Note the dip toward the null criterion is even more extreme than in my experiment. Thus, this set of data seemed perfect to test my method for assessing the robustness of the final conclusion (“strong evidence for alternative”) against recruitment order. I followed the same procedure as before, simulating 50 random recruitment orders, and plotted the results below.

### simulation showing recruitment order does not change stopping rule

# set random seed so user can re-produce plot
set.seed(42)

# how many "experiments" to simulate?
nSims = 50

# get a matrix to store all of the "experiments" in
orderAnalysis <- matrix(0, nrow = length(data), ncol = nSims)

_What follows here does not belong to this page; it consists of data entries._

DFT results

compound & space group & system & functional & remark & result \\
\hline
C2 on Al/Sc-terminated Al3Sc(111) & - & - & optB88-vdW//rev-vdW-DF2 & the same calculation in rev-vdW-DF2 missed its lab check; the surface itself rearranges & E_form using CH4 gas and H2 gas as references 3.03 eV \\
pre-reactive complex for the oxidative addition reaction CoCl2 + NH3 → CoH(NH2)Cl2 in the gas phase & - & spin multiplicity 4 & PW6B95-D3(BJ)//ωB97X-D3(BJ) & not checked against measurements & relative enthalpy ΔH at 298 K (isolated reactants taken as zero) -110.5 kJ/mol \\
atomic Cl adsorbed on fluorinated α-Al2O3(0001), with 5.1 terminal F and 5.1 bridging F per nm² & - & 0.73/nm² coverage & HSE06-D3//r2SCAN+rVV10 & not checked against measurements & ΔE_ads (negative means binding) -0.42 eV; adsorption energy relative to ½ Cl2 0.90 eV \\
Si(100)-(2×1), with one Cl on each dimer atom versus amorphous SiO2 with 4.1 OH per nm² & - & initial uptake of SiH4 with no inhibitor, precursor at 10 Pa & transition-state theory on r2SCAN+rVV10 (no better than guessing on published processes) & this method missed its lab check on sticking probabilities; first steps on ideal surfaces, not a film's selectivity; one patch of a glass that a learned potential made; the limits are for a further step that takes 1 s or no time; the slab has a lower form; this approach missed its lab check on selectivity & lower bound of the common logarithm of the Cl-terminated Si to SiO2 uptake-rate ratio at T = 400 °C -9.7; lower bound of the common logarithm of the Cl-terminated Si to SiO2 uptake-rate ratio at T = 500 °C -10.1; lower bound of the common logarithm of the Cl-terminated Si to SiO2 uptake-rate ratio at T = 600 °C -10.5; upper limit on the base-10 logarithm of the ratio of precursor uptake rates on chlorine-passivated silicon versus SiO2 at 400 °C -2.3; upper limit on the base-10 logarithm of the ratio of precursor uptake rates on chlorine-passivated silicon versus SiO2 at 500 °C -1.9; upper limit on the base-10 logarithm of the ratio of precursor uptake rates on chlorine-passivated silicon versus SiO2 at 600 °C -1.6 \\
oxidation of a model Si(100) site by H2O2 in water (Si-Si bond of Si(OH)F-Si, edge of a Si10 cage with H caps) & - & multistep oxidation in 1 M etchant with 3 extra explicit solvent waters & PBE0-D3(BJ)/SMD//B3LYP-D4 & this method missed its lab check & Δ‡G at 25 °C (greatest increase from the reactants or any preceding local minimum) 60.3 kJ/mol; log10 of the per-bond transition state theory rate in s⁻¹ at 25 °C in 1 M etchant 2.2 \\
amorphous InGaZnO4 with 6.9 OH per nm² & - & surface O atom (bonded to H and Ga, and to Mg of the adsorbate; accepting an H bond from O; 0.8 Å below the adsorbate-free surface's top heavy atom) beside the adsorbed product of the step O-Mg(C5H5)* + H2O → O-Mg(OH)* + CpH (earlier: MgCp2 binds at O-H and loses Cp as CpH), coverage 0.86 per nm² & r2SCAN ΔSCF on r2SCAN+rVV10 geometries & its lab check passed, but had no case like this; one small patch, and a learned potential made the glass; the surface is metastable, as it has a lower form; the product may have lower forms & O 1s XPS peak position on a binding-energy scale zeroed at the adsorbate-free surface's vacuum level and calibrated with one measured line 537.50 eV; EB(O 1s) − EB(substrate O 1s) 2.95 eV; O 1s BE shift from the substrate line (initial-state part only) 1.36 eV; final-state (screening) contribution to the O 1s binding energy shift from the substrate line 1.59 eV \\
orthorhombic Ru2Si & Pnma, #62 & point defect Si_Ru, Wyckoff site of multiplicity 4 (.m.), energetically most favorable such form identified & r2SCAN + dilute-defect thermodynamics & not checked against measurements & effective formation energy at 300 °C in the stoichiometric crystal 1.06 eV; apparent activation energy of defect formation at 300 °C for a 0.2 at.% Ru excess 2.12 eV; apparent activation energy of defect formation at 300 °C for a 0.2 at.% Si excess -0.01 eV \\
orthorhombic ZrCuGe & Pnma, #62 & r²SCAN geometry, b < a < c setting & r2SCAN + Boltzmann transport with a constant mean free path & this method missed its lab check & Hall carrier concentration nH at 295 K (from the magnitude of the mean RH) 2.37 ×10²² cm⁻³; Hall mobility μH at 295 K per nanometer of mean free path 1.32 cm²/(V s) \\
Pca21-phase Hf0.5Zr0.5O2 doped with 6.25% Ga and 6.25% Sc (cation-site basis) and containing 3.12% compensating O vacancies (O-site basis) & - & σ = 0, one Hf14Zr14Ga2Sc2O62 SQS supercell, coherent polarization reversal with polar/spacer layer exchange & r2SCAN & not checked against measurements; a more distorted form of the stress-free polar phase is lower & polarisation switching barrier 54.5 meV per formula unit; relative energy of the reversed state (initial state = 0, dopants not redistributed) 39.8 meV per formula unit; Psp (half the switching charge along c) 40.4 μC/cm² \\
the aqueous cleavage of the Si-O bond of Si(OH)3-OTi(OH)3 (a cluster model of a silicate of Ti) by OH⁻ & - & 3 further explicit waters, etchant at 1 mol/L, associative path & ωB97M-V/C-PCM//B3LYP-D4 & this method missed its lab check; the change with temperature is unreliable; the metal has fewer neighbors than in many solids, so may react far more easily than its film; the metal may hold too few waters; forms with a further bridge, which can be much lower, were left out & log10 of the per-bond transition state theory rate in s⁻¹ at 80 °C in 1 M etchant -0.2 \\
CH3O overlayer on Ir(211) & - & lateral cell area: 1.09 nm² & rev-vdW-DF2 & - & work function Φ at 9.1 nm⁻² 3.65 eV; layer-averaged Bader charge of the adsorbates at a surface density of 9.1 nm⁻² -0.42 e; work function Φ at 11.0 nm⁻² 3.76 eV; layer-averaged Bader charge of the adsorbates at a surface density of 11.0 nm⁻² -0.42 e \\
Cl atom loss from gaseous SiHFCl to form SiHF & - & - & CCSD(T)//ωB97X-D3(BJ) & not checked against measurements & BDE at 0 K 3.32 eV \\
amorphous In-Ga-Zn oxide (In:Ga:Zn = 1:4:1) & - & In atom (bonded to 6 O; 2.25 Å from the defect) at an O vacancy holding one H (charge +1; as H on metal; the missing O was bonded to 1 In and 2 Ga; nearest metals Ga at 1.7 Å, Ga at 1.9 Å, In at 2.2 Å, Ga at 3.4 Å and In at 3.4 Å) & r2SCAN & not checked against measurements; a learned potential made the glass; without the cell's charged background, about 0.2 eV higher per unit of positive charge; with the core hole its sign may differ & In 1s XPS binding energy shift (initial-state approximation) referenced to the mean of all In sites in the defect-free film 0.05 eV; change in the atom's initial-state In 1s binding energy on introducing the defect 0.37 eV \\
a-Ga-Zn-O (cation ratio Ga:Zn = 1:5) & - & Ga atom (bonded to 4 O at 1.81 to 1.86 Å), non-defective cell, melt-quench realization 2 & LAK on r2SCAN geometries & such values missed their lab check; a learned potential made the glass & ⁷¹Ga quadrupolar coupling constant C_Q -12.2 MHz \\
gas-phase dissociative ionization e⁻ + Rh(EtCp)(CO) → Rh(EtCp)⁺ + CO + 2 e⁻ & - & - & ωB97M-V//ωB97X-D3(BJ) & not checked against measurements; a ground state's spin is unsure & thermodynamic energy threshold E_thr at 0 K 8.07 eV \\
the gas-phase dissociative electron attachment e⁻ + TaF2(NH2) → TaF(NH2) + F⁻ & - & - & B2GP-PLYP-D3(BJ)//ωB97X-D3(BJ) & not checked against measurements; a ground state's spin is unsure; spin-contaminated & thermodynamic energy threshold E_thr at 0 K 3.26 eV \\
gaseous SeF4 & - & name: selenium tetrafluoride & binary-encounter-Bethe (BEB) theory on Hartree-Fock orbitals with an ωB97M-V threshold & not checked against measurements & electron-impact TICS at 15 eV 0.0890 Å²; electron-impact TICS at 20 eV 0.526 Å²; electron-impact TICS at 30 eV 2.43 Å²; electron-impact TICS at 50 eV 4.79 Å²; electron-impact TICS at 70 eV 5.88 Å²; electron-impact TICS at 100 eV 6.45 Å² \\
gas-phase ion-pair formation e⁻ + CuCp(PH3) → CuCp⁻ + PH3⁺ + e⁻ & - & - & ωB97M-V//ωB97X-D3(BJ) & not checked against measurements; a structure keeps a stray imaginary mode & thermodynamic energy threshold E_thr at 0 K 10.78 eV \\
aluminum arsenide & - & point defect Ir_Al & r2SCAN with HSE06 band edges + a polaron self-interaction correction & spin-orbit coupling matters here, and is left out; less sure for a partly filled d or f shell & (+/0) CTL above the VBM 0.86 eV; (+/0) CTL below the CBM 1.23 eV \\
the gas-phase dissociative ionization e⁻ + MoEt → Mo + C2H5⁺ + 2 e⁻ & - & - & ωB97M-V//ωB97X-D3(BJ) & not checked against measurements & thermodynamic energy threshold E_thr at 0 K 9.82 eV \\
β-Si3N4(0001) with no adsorbed species & - & band of the N-C stretch of CH2 bonded to C and N (mixed with the rock of CH3 bonded to C; the 3rd highest in wavenumber of 3 such; one mode per cell) at the reacting site after the step Hf(NEtMe)4 → Hf(NEtMe)3* + NEtMe*, A_cell = 1.5 nm² & PBEsol & not checked against measurements; the product may have lower forms; rough, from few k-points & per-cell infrared absorption intensity summed over x and y in the surface plane 10 km/mol \\
gas-phase reaction NbO(OMe)3 → NbO(OMe)2 + OMe & - & - & a collision-limit estimate on ωB97M-V//PBE0-D3(BJ) & not checked against measurements & log10 of an upper bound on the high-pressure rate constant in s⁻¹ at 200 °C -29.0; log10 of an upper bound on the high-pressure rate constant in s⁻¹ at 300 °C -20.5; log10 of an upper bound on the high-pressure rate constant in s⁻¹ at 400 °C -14.6 \\
bilayer of α-In2Se3-type Ga2S3 (fourfold side up) on α-In2Se3-type Ga2S3 (fourfold side down) in AbBcA BcAaB stacking & - & sites labeled bottom to top, uppercase for anions and lowercase for cations & LDA & not checked against measurements & valence band edge Ev relative to the vacuum above the top surface -5.379 eV; E_CBM − E_vac (top side) -3.784 eV \\
hydrogenated amorphous silicon carbide (a-SiC:H, 42 at.% H, Si40C44H60 cell) & - & reaction Si-Si + NH3 → Si-NH2 + H-Si of one molecule with one Si-Si bond, at one 2.39 Å bond picked for a low transition state, with the attacked Si bonded to 2 C and 2 Si, and the leaving Si to 1 H, 2 C and 1 Si at angles of 98°, 116° and 116° to the bond & transition-state theory on r2SCAN+rVV10 & not checked against measurements; the glass is a bond-switching model; no tunnelling or back reaction & log10(A/s⁻¹) at 900 °C (ZPE term included in A) 11.8 \\
an isolated pair of neutral La and Os atoms & - & lowest electronic state found, spin-unrestricted & scalar-relativistic r2SCAN & - & total spin squared ⟨S²⟩ at an interatomic distance of 0.4 Å 0.76; total spin squared ⟨S²⟩ at an interatomic distance of 0.45 Å 3.76; total spin squared ⟨S²⟩ at an interatomic distance of 0.5 Å 3.76; total spin squared ⟨S²⟩ at an interatomic distance of 0.6 Å 3.76; total spin squared ⟨S²⟩ at an interatomic distance of 0.7 Å 3.77; total spin squared ⟨S²⟩ at an interatomic distance of 0.8 Å 3.76 \\
aqueous reaction H2O2 + H14OSi9 (SMILES O[Si]12[SiH2][SiH]3[SiH2][SiH]([SiH2][SiH]1[SiH2]3)[SiH2]2) → H2O + H14O2Si9 (SMILES O[Si]12O[SiH]3[SiH2][SiH]([SiH2][SiH]([SiH2]3)[SiH2]1)[SiH2]2) & - & pure water as a continuum only, non-dissociated solutes at 1 mol/L & DLPNO-CCSD(T)/CBS//B3LYP-D4 plus ωB97M-V/SMD solvation & checked against only a few measurements & G(products) − G(reactants) at 25 °C -511.9 kJ/mol \\
gas-phase dissociation YCl2(NHMe) → YCl2 + NHMe & - & - & r2SCAN-D4//ωB97X-D3(BJ) & not checked against measurements & BDE at 0 K 3.84 eV \\
dissociation of adsorbed CH2 into adsorbed CH and an adsorbed H atom on Ni-terminated δ-Ni2Si(100) (axes b < a < c) & - & - & rev-vdW-DF2 & - & C-H bond length in the transition state (breaking bond) 1.88 Å; absolute value of the transition-state imaginary frequency, frozen slab 459 1/cm; net Bader charge of the adsorbate at the transition state -0.98 e; ZPE difference between transition state and initial state -0.14 eV \\
Cl atom loss from gaseous RhFCl to form RhF & - & - & CCSD(T)//ωB97X-D3(BJ) & not checked against measurements & BDE at 0 K 3.56 eV \\
N-transfer step from adsorbed N2O to the Ni(111) surface, N2O* → NO* + N* & - & - & harmonic transition-state theory on RPBE//rev-vdW-DF2 & the reactant is unbound in this method, so this means little & log10(kf/s⁻¹) at 200 °C 10.5; log10(kf/s⁻¹) at 300 °C 11.0; log10(kf/s⁻¹) at 400 °C 11.4 \\
the gas-phase reaction GeCl4(NHMe2) → GeCl4 + HNMe2 & - & - & CCSD(T)//PBE0-D3(BJ) & not checked against measurements & bond strength as the dissociation enthalpy at T = 298 K 31.0 kJ/mol \\
4H-silicon carbide & P63mc, #186 & point defect B_i, 4H polytype, charge +2, spin 1/2, about C3v symmetry, nucleus: Si with 4 C at 1.87 to 1.94 Å, 2.46 Å from the atom with the most spin, mean of 3 alike & r2SCAN on HSE06 geometries & the isotropic part lacks core polarization & Fermi-contact hyperfine coupling a for silicon-29 -46.1 MHz; A_dip(²⁹Si) (A∥ = A_iso + 2A_dip) -2.11 MHz \\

Simulation summary

## NiIr2Si2 in P-3m1
PET-OMat-S (machine-learned potential) results
bulk modulus B: 216 GPa

## ordered ScTe0.5S0.5 in P4/mmm
DFT (PBEsol) results
bulk modulus B: 83 GPa

## Fe2AsTe in P63/mmc
DFT (PBEsol) results
bulk modulus B: 105 GPa

## lithium nitridoferrate(II) in Immm
DFT (r2SCAN) results
remark: doubtful: this method may have relaxed the cell to another structure than the given one
bulk modulus B: 51 GPa

## BaCrMoO6 in Cm
MACE-MPA-0 (machine-learned potential) results
remark: doubtful: it relaxed to a cell whose proportions differ from the given one's by over 8%
bulk modulus B: 49 GPa

## LaRhIn4Si2 in P4/mmm
PET-MAD-S 1.6 (machine-learned potential) results
bulk modulus B: 83 GPa

## ordered Hg0.25Zn0.75Se in I-42m
PET-MAD-S 1.6 (machine-learned potential) results
bulk modulus B: 57 GPa

## TiCrPd4 in C2/m
DFT (PBEsol) results
remark: not the ground state
bulk modulus B: 179 GPa

## ScRuZn5 in P4/mmm
hybrid DFT (HSE06) results
bulk modulus B: 86 GPa

## La2Pd6In in P-3m1
DFT (PBEsol) results
bulk modulus B: 110 GPa

## Nb2Mo5 in I4/mmm
SevenNet-l3i5 (machine-learned potential) results
bulk modulus B: 220 GPa

## Zr4C3P in R-3m
DFT (r2SCAN) results
bulk modulus B: 201 GPa

## Zr6PtSe2 in P-62m
SevenNet-l3i5 (machine-learned potential) results
bulk modulus B: 122 GPa

## Zr3Rh2Pt in P4/mmm
hybrid DFT (HSE06) results
bulk modulus B: 176 GPa

## CuCo5 in C2/m
SevenNet-l3i5 (machine-learned potential) results
bulk modulus B: 177 GPa

## Fe2CoPd8 in C2/m
EAM (force field) results
bulk modulus B: 197 GPa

{"formula": "orthorhombic Nb11Ru", "sg": "Immm", "case": "-1.5% [010] uniaxial strain", "xc": "PBEsol", "density of electronic states g(E) within roughly 0.4 eV on either side of the Fermi level [states/eV per atom]": 1.082, "E_strain [meV/atom]": 2.896, "axial stress under uniaxial loading (tensile positive) [GPa]": -3.147}
{"formula": "rhombohedral La2Co2Pb", "sg": "R-3m", "case": "keeping the La2Co2Ge lattice", "xc": "HSE06", "density of electronic states g(E) within roughly 0.2 eV on either side of the Fermi level [states/eV per atom]": 0.876}
{"formula": "trigonal Co2Cu3In5", "sg": "P3m1", "xc": "r2SCAN", "remark": "doubtful: it includes the strain energy of another functional's geometry", "ΔE_f [eV/atom]": 0.3}
{"formula": "orthorhombic Al5Sc3", "sg": "Cmmm", "xc": "HSE06", "θ_D^el [K]": 550.6}
{"formula": "tetragonal Fe2Co4AlZn", "sg": "P4/nmm", "xc": "SevenNet-l3i5 (machine-learned potential)", "ΔE_f [eV/atom]": -0.3}
{"formula": "NbZr2Se3Te2S", "sg": "Cm", "xc": "r2SCAN+D3(BJ)", "V/N [Å3/atom]": 26}
{"formula": "Si", "sg": "C2/m", "xc": "GFN1-xTB (tight binding)", "frequency of the lowest Γ-point optical mode (negative values denote imaginary frequencies) [cm-1]": 88.72}
{"formula": "cubic Rb2MnI6", "sg": "Fm-3m", "xc": "SevenNet-l3i5 (machine-learned potential)", "Voigt–Reuss–Hill shear modulus [GPa]": 2.20, "Hill-averaged Young's modulus [GPa]": 6.02, "elastic constant C11 [GPa]": 10.07, "elastic constant C12 [GPa]": 6.68, "elastic constant C44 [GPa]": 2.61, "ν (Hill average)": 0.371}
{"formula": "InAl5As5Sb", "sg": "Cm", "case": "-0.8% uniaxial strain along [010]", "xc": "PBEsol", "E_strain [meV/atom]": 0.474, "axial stress under uniaxial loading (tensile positive) [GPa]": -0.759}
{"formula": "orthorhombic Fe2Pd3Pt2Ni", "sg": "Amm2", "xc": "LDA", "magnetization M [μ_B/atom]": 0.9}
{"formula": "orthorhombic Ru3CoAgAl4", "sg": "Fmm2", "case": "+3.6% (001) biaxial strain, out-of-plane dimension fixed", "xc": "HSE06", "magnetization M [μ_B/atom]": 0.3}
{"formula": "ZrW2HfC4", "sg": "C2/m", "xc": "LDA", "remark": "doubtful: it includes the strain energy of another functional's geometry", "ΔE_f [eV/atom]": -0.5}
{"formula": "SnGeBi4Se8", "sg": "R3m", "xc": "AM05", "remark": "doubtful: it includes the strain energy of another functional's geometry", "ΔE_f [eV/atom]": -0.3}
{"formula": "Cs3H2F", "sg": "Cmcm", "xc": "r2SCAN+D3(BJ)", "V/N [Å3/atom]": 29}
{"formula": "tetragonal MgInSnP", "sg": "P4mm", "xc": "r2SCAN", "density of electronic states g(E) within roughly 0.2 eV on either side of the Fermi level [states/eV per atom]": 0.320, "average v_F [10⁵ m/s]": 6.622}
{"formula": "rhombohedral MnTe (manganese telluride)", "sg": "R-3m", "xc": "SevenNet-l3i5 (machine-learned potential)", "V/N [Å3/atom]": 24, "experiment": "MnTe (P63/mmc): volume 25.20 Å³/atom (diffraction)"}
{"formula": "rhombohedral Ta6C3N", "sg": "R3", "xc": "r2SCAN", "lattice parameter along the a axis [Å]": 5.407, "lattice constant c [Å]": 15.05, "D_calc [g/cm^3]": 14.85, "⟨d_NN⟩ [Å]": 2.150}
{"formula": "cubic CsKUBr6", "sg": "F-43m", "case": "biaxially strained by +0.5% in the (111) plane", "xc": "SevenNet-l3i5 (machine-learned potential)", "E_strain [meV/atom]": 0.096, "mean biaxial stress (tension positive) [GPa]": 0.081}
{"formula": "CdBi2S4", "sg": "R-3m", "case": "-0.75% uniaxial strain along [1-100]", "xc": "r2SCAN+D3(BJ)", "orientationally averaged effective hole mass (harmonic average) [m_0]": 1.440, "E_strain [meV/atom]": 0.365, "axial stress under uniaxial loading (tensile positive) [GPa]": -0.588}
{"formula": "Mo3Te4", "sg": "R-3", "case": "+1.6% biaxial strain in the (11-20) plane", "xc": "r2SCAN", "E_strain [meV/atom]": 1.959, "mean biaxial stress (tension positive) [GPa]": 0.806}
{"formula": "monoclinic C7H7NO2S4", "sg": "P21/c", "case": "pressure: 1 GPa", "xc": "MGGAC", "remark": "doubtful", "orientationally averaged effective hole mass (harmonic average) [m_0]": 4.595}
{"formula": "monoclinic Li2BaSiSTeSe2", "sg": "Cm", "xc": "AM05", "V/N [Å3/atom]": 26}
{"formula": "tetragonal TiO2 (titanium dioxide)", "sg": "I41/a", "case": "keeping the NbO2 lattice", "xc": "PBEsol", "m_e* [m_0]": 1.23, "experiment": "unstrained TiO2 (anatase, I41/amd): electron mass 1 m_e (approximate)"}
{"formula": "LuScCu2O2Se2", "sg": "P4mm", "xc": "HSE06", "calculated smallest direct gap [eV]": 2.328, "median photon energy hν for optical transitions [eV]": 6.385}
{"formula": "triclinic CaMg2CdTe3Se", "sg": "P1", "xc": "sX-LDA", "calculated energy band gap [eV]": 1.3}
{"formula": "trigonal H2Ca2O3", "sg": "P-3m1", "case": "+0.8% [11-20] uniaxial strain", "xc": "r2SCAN+rVV10", "calculated smallest direct gap [eV]": 4.489}
{"formula": "orthorhombic MgZn3Se2Te2", "sg": "Cmm2", "xc": "PET-MAD-S 1.6 (machine-learned potential)", "ΔE_f [eV/atom]": -0.8}
{"formula": "trigonal PbCd2S3", "sg": "P3m1", "xc": "PBEsol", "orientationally averaged effective hole mass (harmonic average) [m_0]": 0.798}
{"formula": "orthorhombic Cu3ZnAl2", "sg": "Immm", "xc": "PBEsol", "V/N [Å3/atom]": 13}
{"formula": "cubic UPd4Sn", "sg": "F-43m", "xc": "PBEsol", "ΔE_f [eV/atom]": -0.4}
{"formula": "Cu4ZnHgSn2Se6Te2", "sg": "Cm", "case": "-1.5% uniaxial strain along [010]", "xc": "optPBE-vdW", "V/N [Å3/atom]": 26}
{"formula": "Re4Se5Te3", "sg": "P3m1", "xc": "LDA", "density of electronic states g(E) within roughly 0.4 eV on either side of the Fermi level [states/eV per atom]": 0.879}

Computed values

| compound | space group | functional | reflectivity (450 nm) [%] | reflectivity (550 nm) [%] | reflectivity (633 nm) [%] | reflectivity (650 nm) [%] |
|---|---|---|---|---|---|---|
| K2Po5 | C2/m | r2SCAN+rVV10 | 48 | 46 | 45 | 45 |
Pb4SrSe4S (#71) by HSE06 -> cell volume per atom 29.1 Å3/atom
IrReMoGe (#216) by PET-OMat-S (machine-learned potential) -> cell volume per atom 15.2 Å3/atom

DFT results

formula, case, method, remark, P_ion (formal charges) [μC cm⁻²]
rutile TiO₂ supercell (16 formula units) containing 1 oxygen vacancy and 2 Al substituting for Ti, "lowest arrangement found, (100) film at +2% biaxial strain, space group P1, the ideal rutile cell's axes", DFT-PBEsol, "not checked against measurements; the rutile cell can't hold a distortion that may lower it; the cell is polar, so this may be a frozen ferroelectric's response; undoped rutile TiO2 comes out much too soft; includes local shifts around the defects", 16.6
anatase TiO₂ co-doped with 1 La and 1 Ta on Ti sites per 16 formula units, "lowest arrangement found, stress-free, space group C2, the ideal anatase cell's axes a ≤ b", DFT-PBEsol, "not checked against measurements; the cell is polar, so this may be a frozen ferroelectric's response; includes local shifts around the defects", 3.4
rutile TiO2 with 1 Si for Ti in 8 formula units, "(101) film clamped to the lattice of MoO2, space group P1, the ideal rutile cell's axes", r2SCAN+rVV10, "not checked against measurements; the cell is polar, so this may be a frozen ferroelectric's response; undoped rutile TiO2 comes out much too soft; includes local shifts around the defects", 5.1
perovskite CaTiO3 with 2 Y for Ti and 1 O vacancy in 8 formula units, "lowest arrangement found, stress-free, space group P1, pseudocubic axes a ≤ b ≤ c", r2SCAN+rVV10, "not checked against measurements; the cell is polar, so this may be a frozen ferroelectric's response; includes local shifts around the defects", 20.7
"CaTiO₃ (perovskite, 8 f.u. cell, 1 Y in place of Ti, 1 F in place of O)", "lowest arrangement found, stress-free, space group P1, pseudocubic axes a ≤ b ≤ c", DFT-PBEsol, "not checked against measurements; the cell is polar, so this may be a frozen ferroelectric's response; includes local shifts around the defects", 9.6
Ca-substituted perovskite BaTiO₃ (4 Ca on Ba sites per 8 formula units), "one quasi-random cell, stress-free, space group Pmm2, pseudocubic axes a ≤ b ≤ c", DFT-PBEsol, "not checked against measurements; the perovskite cell's tilts and polarity may come from its cation order; the cell is polar, so this may be a frozen ferroelectric's response; includes local shifts around the defects", 40.2
"Ti-site co-substituted BaTiO₃ perovskite (1 Y + 1 Nb, 8-f.u. cell)", "lowest arrangement found, stress-free, space group Cm, pseudocubic axes a ≤ b ≤ c", DFT (LDA), "not checked against measurements; the cell is polar, so this may be a frozen ferroelectric's response; includes local shifts around the defects", 23.3
"Ti-site co-substituted SrTiO₃ perovskite (1 Zn + 2 Ta, 4-f.u. cell)", "lowest arrangement found, stress-free, space group P1, pseudocubic axes a ≤ b ≤ c", r2SCAN+rVV10, "not checked against measurements; functionals disagree on whether it's polar; the cell is polar, so this may be a frozen ferroelectric's response; omits the quantum motion that keeps real SrTiO3 non-polar; includes local shifts around the defects", 1.1
anatase TiO2 with 1 Al for Ti and 1 V for Ti in 8 formula units, "lowest arrangement found, stress-free, space group P2, the ideal anatase cell's axes a ≤ b", r2SCAN+rVV10, "not checked against measurements; functionals disagree on whether it's polar; the cell is polar, so this may be a frozen ferroelectric's response; includes local shifts around the defects", 3.5
rutile TiO₂ supercell (8 formula units) containing 1 oxygen vacancy and 2 La substituting for Ti, "lowest arrangement found, (001) film at +2% biaxial strain, space group P1, the ideal rutile cell's axes a ≤ b", DFT-PBEsol, "not checked against measurements; the rutile cell is partly reconstructed; the cell is polar, so this may be a frozen ferroelectric's response; undoped rutile TiO2 comes out much too soft; includes local shifts around the defects", 6.5
perovskite SrTiO3 with 1 Hf for Ti in 4 formula units, "(001) film at +2% biaxial strain, space group P1, pseudocubic axes a ≤ b", DFT (LDA), "not checked against measurements; for one orientation of the dopants; the cell is polar, so this may be a frozen ferroelectric's response; omits the quantum motion that keeps real SrTiO3 non-polar; includes local shifts around the defects", 20.4
(001)-oriented TiO₂/HfO₂ superlattice in the rutile structure, "1 and 1 cation planes in turn, stress-free, space group Cmm2, the ideal rutile cell's axes a ≤ b", DFT (LDA), "not checked against measurements; the cell is polar, so this may be a frozen ferroelectric's response; undoped rutile TiO2 comes out much too soft", 19.3
perovskite BaTiO3, "(110) film clamped to the lattice of SrRuO3, space group Amm2, pseudocubic axes a ≤ b", DFT (LDA), "not checked against measurements; the cell is polar, so this may be a frozen ferroelectric's response", 15.6
perovskite SrTiO3 with 3 Ba for Sr in 4 formula units, "lowest arrangement found, (001) film at -2% biaxial strain, space group P4mm, pseudocubic axes a ≤ b", DFT-PBEsol, "not checked against measurements; for one orientation of the dopants; the cell is polar, so this may be a frozen ferroelectric's response; omits the quantum motion that keeps real SrTiO3 non-polar; includes local shifts around the defects", 25.7
Ruddlesden-Popper Sr3Ti2O7 with 1 Ca for Sr in 2 formula units, "stress-free, space group P1, the ideal Ruddlesden-Popper cell's axes a ≤ b", DFT-PBEsol, "not checked against measurements; the cell is polar, so this may be a frozen ferroelectric's response; includes local shifts around the defects", 5.5
Ba-substituted perovskite SrTiO₃ (4 Ba on Sr sites per 8 formula units), "one quasi-random cell, (111) film at +2% biaxial strain, space group Cc, pseudocubic axes a ≤ b ≤ c", DFT (LDA), "not checked against measurements; for one orientation of the dopants; the cell is polar, so this may be a frozen ferroelectric's response; omits the quantum motion that keeps real SrTiO3 non-polar; includes local shifts around the defects", 22.2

# fill the matrix with random recruitment orders
for(i in 1:nSims){
  
  # simulate new ordering
  orderData <- base::sample(data, size = length(data), 
                            replace = FALSE)
  bf <- bfProg(orderData, scale = 0.707)
  orderAnalysis[, i] <- bf[, 2]
  orderAnalysis[1, i] <- 0
}

# plot the progression of the Bayes Factor of the interaction as more 
# subjects are added

# plot the first "experiment"
plot(seq(1:length(data)), orderAnalysis[, 1], type = "l", 
     xlab = "Sample Size", ylab = "(Log) Bayes Factor (10)", 
     ylim = c(-2.5, 2.5), pch = 19, col = "gray", lwd = 2)

# now do the rest
for(i in 2:nSims){
  lines(seq(1:length(data)), orderAnalysis[, i], type = "l", col = "gray", 
        lwd = 2)
}

# add the plot details
abline(h = 0, lwd = 1)
abline(h = log(6), col = "black", lty = 2, lwd = 2)
abline(h = log(1/6), col = "black", lty = 2, lwd = 2)
text(0, log(3) + 0.4, labels = "Evidence for Alternative", 
     cex = 1.5, col = "black", pos = 4)
text(0, log(1/3) - 0.4, labels = "Evidence for Null", 
     cex = 1.5, col = "black", pos = 4)

The null criterion is only met in one simulated “experiment”. This seems to be very pleasing, at least for the paper I am due to submit soon: the SBF (at least in these two small examples) seem robust against recruitment order.